An oral history of the bombing that rocked the 1996 Atlanta Games
At about 1:20 a.m. on July 27, 1996, a bomb exploded at Centennial Olympic Park
The bomb, set by Eric Rudolph, killed two and injured more than 100 indviduals
Rudolph hoped bomb would shut down the Olympics, but the Games marched on
The Atlanta Olympics -- the Centennial Games -- opened the night of July 19, 1996, when Janet Evans passed the torch to Muhammad Ali, who lit the cauldron in one of the most indelible moments in Olympic history. The first week of competition saw plenty more highlights amid traffic congestion and tiring commercialism.
Kerri Strug and the Magnificent Seven won team gymnastics gold in the Georgia Dome on July 23. Amy Van Dyken bagged four swimming golds, the last coming on July 26, the final night of swimming at the Georgia Tech Aquatic Center. At about 1:20 a.m. on July 27, the Olympics were shaken by an attack. A bomb exploded at the social center of the Games, Centennial Olympic Park, a melting-pot entertainment area without the security restrictions or admission charges of the rest of the venues. Two people died as a result -- Alice Hawthorne, 44, of Albany, Ga., and Melih Uzunyol, 40, a Turkish cameraman -- and more than 100 people were injured.

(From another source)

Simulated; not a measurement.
{"formula": "Sr5CaSe6", "space_group": "C2/m", "property": "dielectric response", "method": {"name": "r²SCAN perturbation theory for the field, and r²SCAN+rVV10 finite displacements for the vibrations, at 0 K", "program": "dft", "known_error": "In our tests against measurements, in r²SCAN, electronic permittivities of main-group and closed-shell compounds were typically 4% too high (65 crystals), and static ones under 20 were 4% off (85, mostly measured at room temperature)."}, "notes": ["The indices and the reflectance, at normal incidence, hold well below the gap and above the vibrations, and the polarisability is by Clausius and Mossotti's relation.", "Tensors have x along a and y in the plane of a and b, and a Born tensor is that of the atom at its site's listed position, with a row for each direction of the field. An element's sites are numbered in the structure's order.", "The listed frequencies are harmonic, at Γ and transverse, with each degenerate set given once. Stability away from Γ wasn't calculated.", "The remaining notes are on the crystal's structure and ground state.", "The gap in r²SCAN+rVV10 is typically 20 to 30% too narrow, by our tests."], "structure": {"cell": {"a": 7.581, "b": 13.13, "c": 7.579, "beta": 109.49}, "sites": [["Sr", "2a", 0, 0, 0], ["Sr", "4g", 0, 0.3324, 0], ["Sr", "4h", 0, 0.1665, 0.5], ["Ca", "2d", 0, 0.5, 0.5], ["Se", "4i", 0.256, 0, 0.7455], ["Se", "8j", 0.2449, 0.3369, 0.7457]], "relaxed_in": "r²SCAN+rVV10", "starting_structure": "a calculated one from the Alexandria database"}, "values": {"static_permittivity": 10.4, "electronic_permittivity": 4.78, "ionic_permittivity": 5.64, "refractive_index": 2.19, "principal_refractive_indices": [2.187, 2.187, 2.188], "birefringence": 0.0, "reflectance_below_the_gap": 0.139, "electronic_polarisability_Å3_per_formula_unit": 47.4, "static_permittivity_tensor": [[10.4, 0, 0], [0, 10.4, 0], [0, 0, 10.4]], "electronic_permittivity_tensor": [[4.78, 0, 0], [0, 4.78, 0], [0, 0, 4.79]], "born_charges_e": [{"site": "Sr1", "mean": 2.35, "tensor": [[2.38, 0, 0.04], [0, 2.28, 0], [0.03, 0, 2.39]]}, {"site": "Sr2", "mean": 2.35, "tensor": [[2.31, 0, -0.02], [0, 2.36, 0], [-0.01, 0, 2.38]]}, {"site": "Sr3", "mean": 2.34, "tensor": [[2.37, 0, 0], [0, 2.37, 0], [0, 0, 2.28]]}, {"site": "Ca", "mean": 2.34, "tensor": [[2.34, 0, 0], [0, 2.33, 0], [0, 0, 2.36]]}, {"site": "Se1", "mean": -2.34, "tensor": [[-2.36, 0, 0.03], [0, -2.34, 0], [0.03, 0, -2.34]]}, {"site": "Se2", "mean": -2.35, "tensor": [[-2.34, 0.01, -0.01], [0.01, -2.35, 0.02], [-0.01, 0.02, -2.35]]}], "infrared_active_frequencies_cm-1": [94, 98, 99, 106, 111, 111, 127, 129, 136, 138, 145, 149, 152, 155, 156, 171, 171, 190], "permittivity_that_each_adds": [0.0, 0.01, 0.01, 0.15, 0.07, 0.06, 0.56, 0.43, 0.1, 0.09, 1.2, 0.92, 0.98, 0.45, 0.13, 0.23, 0.19, 0.07], "other_optical_frequencies_cm-1": [93, 94, 94, 98, 113, 114, 129, 129, 130, 132, 145, 155, 155, 157, 160], "highest_polar_longitudinal_frequency_cm-1": 220}, "ground_state": {"method": "r²SCAN+rVV10", "program": "dft", "energy_above_hull_meV_per_atom": 8, "magnetic_order": "none"}, "notes_on_the_results": {"notes": ["Of the 5.64 that the ions add to the mean permittivity, 1.20 comes from the vibration at 145 cm⁻¹ (kinetic energy 45% Sr, 32% Se and 24% Ca), 0.98 from that at 152 cm⁻¹ (55% Se and 38% Sr) and 0.92 from that at 149 cm⁻¹ (68% Se and 28% Sr). The lowest vibration that adds 0.1 or more is at 106 cm⁻¹ (62% Se, 26% Sr and 12% Ca), and adds 0.15. The polar vibrations' mean frequency, weighted by what each adds and taken over inverse squares, is 143 cm⁻¹.", "The lowest optical vibration's kinetic energy is 57% Sr and 43% Se, and the highest one's 51% Ca and 48% Sr.", "The structure's symmetry forbids piezoelectricity."]}, "run_times": {"this_property": ["r²SCAN+rVV10 finite-difference Γ-point phonons with their ground state (12 atoms, 3×3×3 k-mesh): 65 s on 16 vCPUs (AMD EPYC).", "r²SCAN DFPT permittivity and Born charges with their ground state (12 atoms, 3×3×3 k-mesh, further k-points of its own for the field's response): 40 s on 16 vCPUs (AMD EPYC).", "Together these used 28 vCPU-minutes."]}}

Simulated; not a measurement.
{"formula": "C10H13NO3", "space_group": "P-1", "property": "refractive index and optical absorption", "method": {"name": "r²SCAN+rVV10 by independent particles, moved to HSE06's gap, without excitons, local fields, phonons or spin–orbit coupling", "program": "dft", "known_error": "In our tests on three crystals of molecules or rare-gas atoms the refractive index was 6 to 9% too high, partly because their relaxed cells are denser than the measured ones."}, "notes": ["Local fields, which are strong in a molecule or a molecular ion, would lower the index most along its bonds, and can halve the birefringence, though they hardly changed a carbonate's.", "The onsets rest on HSE06's gap, which is too narrow in such crystals, and leave out excitons, which lower a real edge and so take back much of that error, or reverse it. In our two tests, that gap lay 0.3 and 0.4 eV above the measured edge of absorption.", "Coordinates of k are in the reciprocal axes of the conventional cell.", "The remaining notes are on the crystal's structure and ground state.", "In a crystal of molecules, the gap in r²SCAN+rVV10 was typically 35 to 45% narrower than by G₀W₀ in our tests."], "values": {"refractive_index_at_long_wavelengths": 1.76, "electronic_permittivity": 3.09, "refractive_index_at_589_nm": 1.83, "refractive_index_at_589_nm_by_polarisation": {"at 19° from b": 1.52, "at 21° from a": 1.85, "at 20° from c": 2.08}, "birefringence_at_long_wavelengths": 0.432, "birefringence_at_589_nm": 0.56, "abbe_number": 11, "onset_of_direct_absorption_at_1_per_μm_eV": 3.43, "onset_above_band_gap_eV": 0.03, "onset_of_direct_absorption_at_10_per_μm_eV": 3.51, "direct_absorption_at_589_nm_per_μm": 0, "efficiency_of_an_ideal_solar_cell_0.5_μm_thick_by_direct_absorption_percent": 1.6}, "structure": {"cell": {"a": 7.079, "b": 7.04, "c": 9.44, "alpha": 85.18, "beta": 88.06, "gamma": 80.2}, "sites": [["C", "2i", 0.0456, 0.1332, 0.1925], ["C", "2i", 0.0644, 0.0477, 0.3355], ["C", "2i", 0.0588, 0.719, 0.0195], ["C", "2i", 0.1174, 0.767, 0.8791], ["C", "2i", 0.1381, 0.2083, 0.9714], ["C", "2i", 0.1829, 0.6111, 0.1338], ["C", "2i", 0.2604, 0.4069, 0.4916], ["C", "2i", 0.2798, 0.2075, 0.8561], ["C", "2i", 0.3163, 0.7218, 0.8196], ["C", "2i", 0.3461, 0.2687, 0.6116], ["H", "2i", 0.0689, 0.9364, 0.5993], ["H", "2i", 0.1114, 0.5035, 0.1936], ["H", "2i", 0.1239, 0.3732, 0.46], ["H", "2i", 0.2198, 0.7075, 0.2096], ["H", "2i", 0.238, 0.5568, 0.5192], ["H", "2i", 0.3167, 0.5381, 0.0884], ["H", "2i", 0.3302, 0.0421, 0.1192], ["H", "2i", 0.3602, 0.5664, 0.8112], ["H", "2i", 0.3582, 0.3942, 0.3996], ["H", "2i", 0.3305, 0.7942, 0.7139], ["H", "2i", 0.3765, 0.1199, 0.5816], ["H", "2i", 0.418, 0.7669, 0.889], ["H", "2i", 0.4788, 0.304, 0.649], ["O", "2i", 0.2168, 0.9619, 0.3854], ["O", "2i", 0.2068, 0.275, 0.7295], ["O", "2i", 0.4506, 0.1499, 0.8752], ["N", "2i", 0.1981, 0.1222, 0.1]], "relaxed_in": "r²SCAN+rVV10", "starting_structure": "a measured one from the Crystallography Open Database"}, "ground_state": {"method": "r²SCAN+rVV10", "program": "dft", "energy_above_hull_meV_per_atom": 163, "magnetic_order": "none"}, "notes_on_the_results": {"notes": ["Every transition is moved up by 0.72 eV, which makes the least direct gap 3.40 eV, as in HSE06. That is also its band gap.", "The transition across r²SCAN+rVV10's least direct gap, at the zone-boundary point k = (0, 0.5, 0), is forbidden or nearly so: its Kane energy 2|p|²/m is under 0.01 eV. The first transition at that point whose mean Kane energy is 1 eV or more lies 0.71 eV higher.", "Some polarisation reaches 1 per μm at 3.42 eV, and at 4.08 eV all of them do, a spread of 0.66 eV. The first polarisation lies at 21° from c and the last at 13° from b, 87° apart.", "Up to 10 eV, the mean ε₂, smoothed by 0.1 eV, has 5 peaks, of which the lowest in energy and the most prominent are 4.3 at 3.6 eV, 2.9 at 4.2 eV, 2.6 at 5.8 eV and 1.4 at 8.5 eV.", "The remaining notes are on the crystal's structure and ground state.", "Its volume ends 11% smaller and its cell's c ends 6% shorter than in the measured structure from which it began. The calculation leaves out thermal and zero-point expansion."]}, "run_times": {"this_property": ["HSE06 single point with band energies (54 atoms, 24 k-points, bands at 5 k-points): 37 s on 32 vCPUs (Intel Xeon).", "r²SCAN+rVV10 single point with independent-particle optics (54 atoms, 36 k-points, 18-point k-mesh for the optics, 196 bands, k·p interpolation between the k-points): 26 s on 16 vCPUs (AMD EPYC).", "r²SCAN+rVV10 single point with independent-particle optics (54 atoms, 36 k-points, 1 k-point for the optics, 73 empty bands): 23 s on 16 vCPUs (AMD EPYC).", "Together these used 33 vCPU-minutes."]}}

This is the story of that night from those who lived through it, including Eric R. Rudolph, the North Carolina man who pleaded guilty to the Olympic park attack. He is serving a life sentence and spoke with SI.com by phone in May.
John Hawthorne (Alice Hawthorne's husband): [My daughter] Fallon [Stubbs] wanted to hear this group called Jack Mack and the Heart Attack. How she even knew anything about Jack Mack and the Heart Attack, I have no idea. But that's what she wanted to do, and as part of her extended birthday celebration, they [Fallon and her mother, Alice Hawthorne] went on to Atlanta [from Albany, Ga.]. I thought about going on up that night, but I said, "Well, I'll just wait because I've been on the road all day." I decided to wait and go the next morning. We were going to spend the rest of the weekend in Atlanta.
Jim Lampley (NBC Sports anchor): We had [U.S. swimmer] Gary Hall on that particular night. He was the heartthrob of the Olympics. Our production operation is very heavily populated with young women. A lot of them are college age or close to college age. They're runners. They're researchers. They're there as volunteers. There's an army of them. Lots of people in the broadcast center had spent periods of time strategizing as to how they could be near the late-night studio or in the vicinity of the late-night studio or even in our control room at the moment when Gary Hall came in. So it had already been an interesting evening.
Ron Rollins (Dayton [Ohio] Daily News Arts and Entertainment editor): I wasn't supposed to be covering it. It was a complete accident that I was there. The Atlanta Journal-Constitution is also a Cox [Media Group] paper, and they were doing so many extra editions and they were bulking up the paper and their coverage so much that they borrowed like a substantial number of reporters and editors and photographers and artists from all the other Cox papers in the country, even the little ones. It was me and another guy from the Dayton Daily News, Pat Rini. And a guy from a small paper we owned in Grand Junction, Colo., Perry Patrick. We just happened to be working until midnight or 12:30 that night and all got off at the same time.
Perry Patrick (Grand Junction [Colo.] Daily Sentinel copy editor and page designer): We were just kind of walking along, making our way towards the park, people watching, just chatting with folks.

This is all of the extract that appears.